The beauty of Black Mesa lies in its simplicity. Survival is Freeman’s number one priority, crowbarring his way through a lethal mix of military and alien assailants. Each level has a logical consistency and believability to it. You move through experimental laboratories, office cubicles, and rocket silos, desperately trying to outrun the invasion forces and the facility’s total collapse.

Throughout, the Crowbar Collective expertly captures that feeling of a world sinking into the abyss, just as Valve did over 20 years ago. Emergency lights fill steel corridors with an ominous red glow, pools of radioactive sludge block your path, and broken gas pipes shoot jets of flame every which way. You could cut the atmosphere with a knife. Aside from Ravenholm, though, Half-Life 2 doesn’t offer this same level of tension, excitement, or wonder.

And then there’s Xen. The devs have completely reimagined Freeman’s expedition to the Borderworld, much maligned as it was in the original game. As you step forth from the teleporter, flocks of Boids and Manta Rays fill the skies overhead. In the distance lies the portal to the Nihilanth, shrouded in bits of floating rock and the brilliant blue light of a nearby nebula. The passion poured into making this part of the game look and feel authentic is clear to see.

Xen in Black Mesa

Xen is as beautiful as it is deadly, featuring a Darwinian ecosystem that thrusts you into a world of food chains and predation.

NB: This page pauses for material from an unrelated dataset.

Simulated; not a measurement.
{"formula": "NaPbScF6", "space_group": "P-31c", "property": "orbital make-up of the electronic states", "method": {"name": "r²SCAN, with Löwdin's projections of the states", "program": "our DFT code", "known_error": "In our tests on 61 crystals, our DFT code and VASP agreed within 0.05 eV on a centre and 1 point on a share nine times in ten, but another choice of orbitals often changes a share by 10 to 60% of itself, and typically moves a centre by 0.1 eV, or by 0.3 for an early metal's d and 0.7 for a metal's p."}, "notes": ["Our DFT code projects the states on free atoms' orbitals, made orthogonal by Löwdin's method, and our own script averages over energy, so counts and shares are approximate.", "A shell's centre is the mean energy of the middle 80% of its filled states, over all its element's atoms, and its marks are the means around their 10% and 90% points. Its count includes its share of the bonds, so a formally empty shell has one too.", "What a shell has below the lowest energy that is counted, as in the 2s bands of N, O and F, is left out, so its count can be short.", "Energies are from the valence-band top, and states are counted down to −12 eV, or −17 for Pb 6s. A shell may have gaps between its marks, so its centre is a mean and needn't be a level. Weight in a distant band can pull a mark far out, and the centre too.", "The shares of the highest filled and the lowest empty state are means over any states that are degenerate with them. Those within 0.3 eV can differ, since a flatter band nearby can outweigh that state.", "The rest of the states lies in shells that aren't named, such as most elements' outer s, or in no orbital, as between the atoms. Most metals' empty p shells aren't projected on, so their neighbours' counts and shares take in part of that weight.", "The d shell of Sc is wide enough to take in part of the neighbours' states, so its weight in the filled states can be too high.", "These states are calculated without spin–orbit coupling, which would split Pb 6p.", "The remaining notes are on the crystal's structure and ground state.", "The gap of a halide in r²SCAN is typically 25 to 35% too narrow, by our tests.", "With spin–orbit coupling a gap in r²SCAN is usually too narrow, so it needn't be nearer the real one than the gap without."], "structure": {"cell": {"a": 5.669, "c": 10.182}, "sites": [["Na", "2c", "1/3", "2/3", 0.25], ["Pb", "2b", 0, 0, 0], ["Sc", "2d", "2/3", "1/3", 0.25], ["F", "12i", 0.0333, 0.3732, 0.64]], "relaxed_in": "r²SCAN", "starting_structure": "a calculated one from the Alexandria database"}, "values": {"filled_shells": {"Pb 6s": {"electrons_per_atom": 1.9, "centre_eV": -4.14, "lower_mark_eV": -6.1, "upper_mark_eV": -0.3}, "Pb 6p": {"electrons_per_atom": 0.6, "centre_eV": -3.3, "lower_mark_eV": -3.7, "upper_mark_eV": -2.4}, "Sc 3d": {"electrons_per_atom": 1.0, "centre_eV": -3.15, "lower_mark_eV": -3.7, "upper_mark_eV": -2.2}, "F 2p": {"electrons_per_atom": 5.6, "centre_eV": -2.5, "lower_mark_eV": -3.5, "upper_mark_eV": -1.6}}, "shares_within_0.3_eV_of_the_valence_band_top_percent": {"F 2p": 63, "Pb 6s": 33, "Sc 3d": 2, "the rest": 2}, "shares_within_0.3_eV_of_the_conduction_band_bottom_percent": {"Pb 6p": 59, "Sc 3d": 20, "F 2p": 5, "the rest": 16}, "shares_of_the_highest_filled_state_percent": {"F 2p": 67, "Pb 6s": 32, "the rest": 1}, "shares_of_the_lowest_empty_state_percent": {"Pb 6p": 66, "F 2p": 5, "Sc 3d": 4, "the rest": 25}}, "ground_state": {"method": "r²SCAN", "program": "our DFT code", "energy_above_hull_meV_per_atom": 24, "magnetic_order": "none"}, "run_times": {"this_property": ["Our DFT code, r²SCAN single point with density of states (18 atoms, 75 k-points, 726-point k-mesh for the density of states): 8 s on 16 vCPUs (AMD EPYC)."]}}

Hot-footing it through border outposts, swamps, spider lairs, and alien war factories, it’s hard not to marvel at Crowbar Collective’s expertly crafted levels. Xen, in the right hands, is a wondrous place to explore. It’s a shame, then, that Valve abandoned the place entirely in Half-Life’s sequels. The same could be said for Xen’s diverse ecology, much of which was absent from Half-Life 2 and its episodic content.

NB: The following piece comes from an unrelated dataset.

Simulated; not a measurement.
{"property": "nucleation of a metal on a surface: a small cluster, flat against heaped", "metal": "Au", "atoms": 6, "substrate": "bare θ-TaN(0001), ending in Ta", "series": ["Au clusters on bare θ-TaN(0001), ending in Ta, by the number of atoms", "Clusters of 6 atoms on bare θ-TaN(0001), ending in Ta, by the metal", "Clusters of 6 Au atoms, by the substrate"], "slab": "The slab was cut from the bulk crystal, with 7 atomic layers, and Ta outermost on both sides. The lowest 3 are held at the bulk's places. Its cell has 84 atoms. θ-TaN has the structure of WC, and isn't the usual hexagonal phase, ε. Barrier films are mostly cubic or amorphous.", "method": "Plane-wave PAW DFT, with a dipole correction, a 3×3 k-mesh and 0.15 eV of Gaussian smearing, from which the energies are extrapolated to none. PBEsol (cutoff 510 eV) chose the structures. r²SCAN+rVV10 (510 eV) and RPBE (510 eV) relaxed those again wherever they give a value, with no wider search. All are on r²SCAN+rVV10's lattice. In the DFT code each final energy had a search for lower electronic states with collinear spins, which doesn't try every magnetic order. There is no spin–orbit, zero-point or thermal term, and no vibrations were calculated. The free atom is in each method's lowest state, which needn't be the real atom's.", "search": "The learned potentials PET-MAD-S v1.6.0 and PET-OMat-S v1.0.0 (with D3) and a third one relaxed 490 random, grown and altered starts, and any that split or came within 4.3 Å of its periodic image was dropped. PBEsol at 450 eV on a 2×2 k-mesh shifted off Γ began to relax 21 of their low structures, and went on with 6, of which 3 had the full settings. A potential also chose some of the relaxations' steps, but every structure here ends on DFT's own forces (at most 0.06 eV/Å, or 0.08 in the other relaxed methods).", "definitions": "A cluster is heaped if an atom sits on top of others, or stands over 1.2 Å above one and clearly further from the slab, so an upright one counts. Any other is called flat, and can be tilted, puckered or even three-dimensional. Either may be a saddle. One under which a bond of the slab has parted counts apart, as reacted. Reactions, alloying and defects weren't searched for. But for their difference, the energies are of the lower of flat and heaped, and a positive binding is a gain.", "known_errors": "This method missed our own marks against measurements. In r²SCAN+rVV10, dimers' binding on metals had a median error of 47% (0.09 eV; always guessing the measured median gives 34%), too strong in 6 of 14, with the right sign in 10 of 11 changes over 0.1 eV. Lone atoms' binding, nearly all on metals, had a median error of 26% (0.53 eV; always guessing the measured median gives 15%), too strong in 21 of 26, with the right sign in 48 of 62 changes over 0.1 eV. Whether the flat cluster of six is the lower gave the observed wetting in 50 of 59 pairs, and wrongly said 'wets' in 9 and 'does not wet' in 0, while guessing that metals alone are wetted gets 50. No nitride, silica or passivated face was among these. A search of twice the effort from another seed, on 25 random pairs of this sort, ended over 0.1 eV lower for 8 of 129 structures and as much higher for 1 (by at most 1.2 eV, or 11% of that one's binding against free atoms). It found 6 forms that the first hadn't, and missed 3. With a denser mesh (and a metal one layer thicker) or a wider sheet, the binding per atom of 12 clusters of four against free atoms moved by at most 0.09 eV (2%). Heaped less flat moved by at most 0.11 eV (10% of its mean size), but for one case whose new search missed the lowest heap, by 2.0 eV.", "doubts": ["Some of these results are doubtful; see the notes after them."], "energies_eV": {"heaped less flat, for the whole cluster (positive if flat is lower)": {"PBEsol": 1.23, "r²SCAN+rVV10": 1.27, "RPBE": 0.82}, "binding per atom, against lone adatoms": {"PBEsol": 0.0, "r²SCAN+rVV10": -0.05, "RPBE": -0.19}, "binding of the last atom, against a lone adatom": {"PBEsol": 0.01, "r²SCAN+rVV10": -0.03, "RPBE": -0.28}, "energy per atom over the bulk metal": {"PBEsol": -0.87, "r²SCAN+rVV10": -0.86, "RPBE": -0.98}, "binding per atom, against free atoms": {"PBEsol": 4.61, "r²SCAN+rVV10": 4.68, "RPBE": 3.43}, "binding against two clusters, of 4 and 2 atoms": {"PBEsol": 0.06, "r²SCAN+rVV10": 0.01, "RPBE": -0.44}, "binding against two clusters, of 3 and 3 atoms": {"PBEsol": 0.02, "r²SCAN+rVV10": -0.04, "RPBE": -0.57}}, "agreement_on_the_sign": {"heaped less flat, for the whole cluster (positive if flat is lower)": "all 3 methods agree", "binding per atom, against lone adatoms": "too close to tell, as a value is within 0.04 eV of zero"}, "structures_in_PBEsol": {"surface_cell_ang": [[10.15, 0.0], [-5.07, 8.79]], "flat": {"shape": "planar", "raised_atoms": 0, "distances_between_neighbours_ang": [2.93, 2.93, 2.93, 2.93, 2.93, 2.93, 2.95, 2.95, 2.95], "each_atom's_nearest_in_the_slab_ang": ["Ta 2.71, Ta 2.77, Ta 2.77", "Ta 2.71, Ta 2.77, Ta 2.77", "Ta 2.71, Ta 2.77, Ta 2.77", "Ta 2.69, Ta 2.69, Ta 2.71", "Ta 2.69, Ta 2.69, Ta 2.71", "Ta 2.69, Ta 2.69, Ta 2.71"], "heights_over_the_clean_slab's_highest_atom_but_H_ang": [2.18, 2.18, 2.18, 2.07, 2.07, 2.07], "largest_move_of_a_slab_atom_but_H_ang": 0.07, "bader_charge_e": -3.53, "atoms'_Hirshfeld_moments_muB": [0.0, 0.0, 0.0, 0.0, 0.0, 0.0], "moment_of_the_cell_muB": 0.0, "work_function_eV": 4.18, "binding_within_the_cluster_lifted_off_and_frozen_eV": 11.25, "binding_of_that_frozen_cluster_to_the_slab_eV": 16.39, "distance_to_its_periodic_image_ang": 5.1, "atoms_from_its_middle_ang": ["Au 0.85 1.47 0.06", "Au -1.71 0.00 0.06", "Au 0.85 -1.48 0.05", "Au -1.69 -2.93 -0.06", "Au 3.38 0.00 -0.06", "Au -1.69 2.93 -0.06"], "nearest_slab_atoms_ang": ["Ta 2.56 1.51 -2.12", "Ta 0.03 2.97 -2.12", "Ta -2.59 -1.46 -2.12", "Ta 0.03 -2.97 -2.12", "Ta -2.59 1.46 -2.12", "Ta 2.56 -1.51 -2.12", "Ta 0.00 0.00 -2.05", "Ta -2.56 -4.44 -2.13", "Ta -2.56 4.44 -2.13", "Ta 5.13 0.00 -2.13"]}, "heaped": {"shape": "three-dimensional", "raised_atoms": 1, "distances_between_neighbours_ang": [2.71, 2.71, 2.74, 2.93, 2.97, 2.97, 2.98, 3.01, 3.02, 3.07], "each_atom's_nearest_in_the_slab_ang": ["Ta 2.70, Ta 2.72, Ta 2.72", "Ta 2.72, Ta 2.76, Ta 2.76", "Ta 2.70, Ta 2.72, Ta 2.74", "Ta 4.51", "Ta 2.71, Ta 2.71, Ta 2.73", "Ta 2.69, Ta 2.70, Ta 2.70"], "heights_over_the_clean_slab's_highest_atom_but_H_ang": [2.1, 2.16, 2.12, 4.22, 2.12, 2.09], "largest_move_of_a_slab_atom_but_H_ang": 0.06, "bader_charge_e": -3.08, "atoms'_Hirshfeld_moments_muB": [0.0, 0.0, 0.0, 0.0, 0.0, 0.0], "moment_of_the_cell_muB": 0.0, "work_function_eV": 4.5, "binding_within_the_cluster_lifted_off_and_frozen_eV": 10.45, "binding_of_that_frozen_cluster_to_the_slab_eV": 15.97, "distance_to_its_periodic_image_ang": 5.0, "atoms_from_its_middle_ang": ["Au -1.02 -2.71 -0.37", "Au -1.06 0.26 -0.31", "Au 1.61 -1.25 -0.35", "Au -0.11 -1.22 1.75", "Au 1.58 1.73 -0.34", "Au -1.00 3.19 -0.38"], "nearest_slab_atoms_ang": ["Ta 0.72 3.21 -2.45", "Ta 3.27 -1.23 -2.47", "Ta -1.89 1.71 -2.45", "Ta -1.86 -4.20 -2.46", "Ta -1.86 4.68 -2.46", "Ta 0.71 0.25 -2.43", "Ta -1.90 -1.24 -2.48", "Ta 0.71 -2.73 -2.47", "Ta 3.29 1.71 -2.47"]}}, "lone_adatom": {"binding_against_the_free_atom_eV": {"PBEsol": 4.61, "r²SCAN+rVV10": 4.72, "RPBE": 3.62}, "in_PBEsol": {"each_atom's_nearest_in_the_slab_ang": ["Ta 2.68, Ta 2.68, Ta 2.68"], "heights_over_the_clean_slab's_highest_atom_but_H_ang": [2.05], "largest_move_of_a_slab_atom_but_H_ang": 0.05, "bader_charge_e": -0.65, "atoms'_Hirshfeld_moments_muB": [0.0], "moment_of_the_cell_muB": 0.0, "work_function_eV": 4.73}}, "free_atom's_unpaired_electrons": {"PBEsol": 1.0, "r²SCAN+rVV10": 1.0, "RPBE": 1.0}, "bulk_metal_cohesive_energy_eV": {"PBEsol": 3.73, "r²SCAN+rVV10": 3.82, "RPBE": 2.46}, "clean_slab_in_PBEsol": {"work_function_eV": 5.13}, "other_runs": "Those of the lone adatom, the clean slab and the other references are in this pair's record of two atoms, and each smaller cluster's in its own.", "notes_on_the_results": {"doubts": ["With 6 Au a learned potential gave a lower structure that came too near its periodic image, such as an endless chain, so a larger cell may hold a lower and longer shape.", "The program questioned the state or energy of the flat cluster of 5 in r²SCAN+rVV10 (unconfirmed_state), the heaped cluster of 5 in r²SCAN+rVV10 (unconfirmed_state), the flat cluster in r²SCAN+rVV10 (unconfirmed_state), the heaped cluster in r²SCAN+rVV10 (unconfirmed_state) and the clean slab in r²SCAN+rVV10 (lower_energy_magnetic_state, unconfirmed_state).", "The clean slab is magnetic in r²SCAN+rVV10, which may be an artefact, and the energies there include whatever of that magnetism the metal quenches."]}, "run_times": ["relaxations with a learned potential, and not DFT, 5 runs (90 atoms): 1 to 19 s each on one shared H100.", "search for a cluster's structures on the learned potential PET-MAD-S v1.6.0 (90 atoms): 198 s on 8 vCPUs (AMD EPYC).", "search for a cluster's structures on the learned potential PET-OMat-S v1.0.0 (90 atoms): 284 s on 8 vCPUs (AMD EPYC).", "PBEsol points of a first look at a cluster, in the DFT code, 9 runs (90 atoms): 73 to 123 s each on 8 vCPUs (AMD EPYC, Intel Xeon).", "PBEsol points of a first look at a cluster (first steps chosen on PET-MAD-S v1.6.0, corrected to them), in the DFT code, 5 runs (90 atoms): 88 to 181 s each on 8 vCPUs (AMD EPYC, Intel Xeon).", "PBEsol points of a first look at a cluster (first steps chosen on PET-OMat-S v1.0.0, corrected to them), in the DFT code, 7 runs (90 atoms): 89 to 173 s each on 8 vCPUs (AMD EPYC, Intel Xeon).", "PBEsol points that relax a cluster, with the search for lower states (first steps chosen on PET-OMat-S v1.0.0, corrected to them), in the DFT code, 2 runs (90 atoms): 519 to 1,437 s each on 16 vCPUs (AMD EPYC, AMD EPYC 9755).", "PBEsol points that relax a cluster, with the search for lower states (first steps chosen on PET-MAD-S v1.6.0, corrected to them), in the DFT code (90 atoms): 687 s on 16 vCPUs (Intel Xeon).", "r²SCAN+rVV10 points that relax a cluster, with the search for lower states (first steps chosen on PET-OMat-S v1.0.0, corrected to them), in the DFT code (90 atoms): 6,127 s on 16 vCPUs (Intel Xeon).", "RPBE points that relax a cluster, with the search for lower states (first steps chosen on PET-OMat-S v1.0.0, corrected to them), in the DFT code (90 atoms): 1,180 s on 16 vCPUs (AMD EPYC).", "PBEsol single points of a cluster lifted off its slab, with the search for lower states, in the DFT code, 2 runs (6 atoms): 24 to 77 s each on 8 vCPUs (AMD EPYC 9755, Intel Xeon).", "r²SCAN+rVV10 points that relax a cluster, with the search for lower states (first steps chosen on PET-MAD-S v1.6.0, corrected to them), in the DFT code (90 atoms): 3,984 s on 16 vCPUs (Intel Xeon).", "RPBE points that relax a cluster, with the search for lower states (first steps chosen on PET-MAD-S v1.6.0, corrected to them), in the DFT code (90 atoms): 1,423 s on 16 vCPUs (AMD EPYC)."]}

With its new and improved visuals, tighter combat and controls, and an emphasis on atmosphere over action, Black Mesa is now my favourite entry in the entire series – although I’m willing to reconsider that if Half-Life 3 ever happens. The journey is topped off with Joel Neilson’s absolutely stellar soundtrack. Listening to the score is an almost spiritual experience, one that compels me to play the entire game with headphones on. This fan remake is the only way to play Half-Life, and even manages to surpass its beloved successor. Frankly, I’m just astonished that Valve hasn’t snapped up this studio.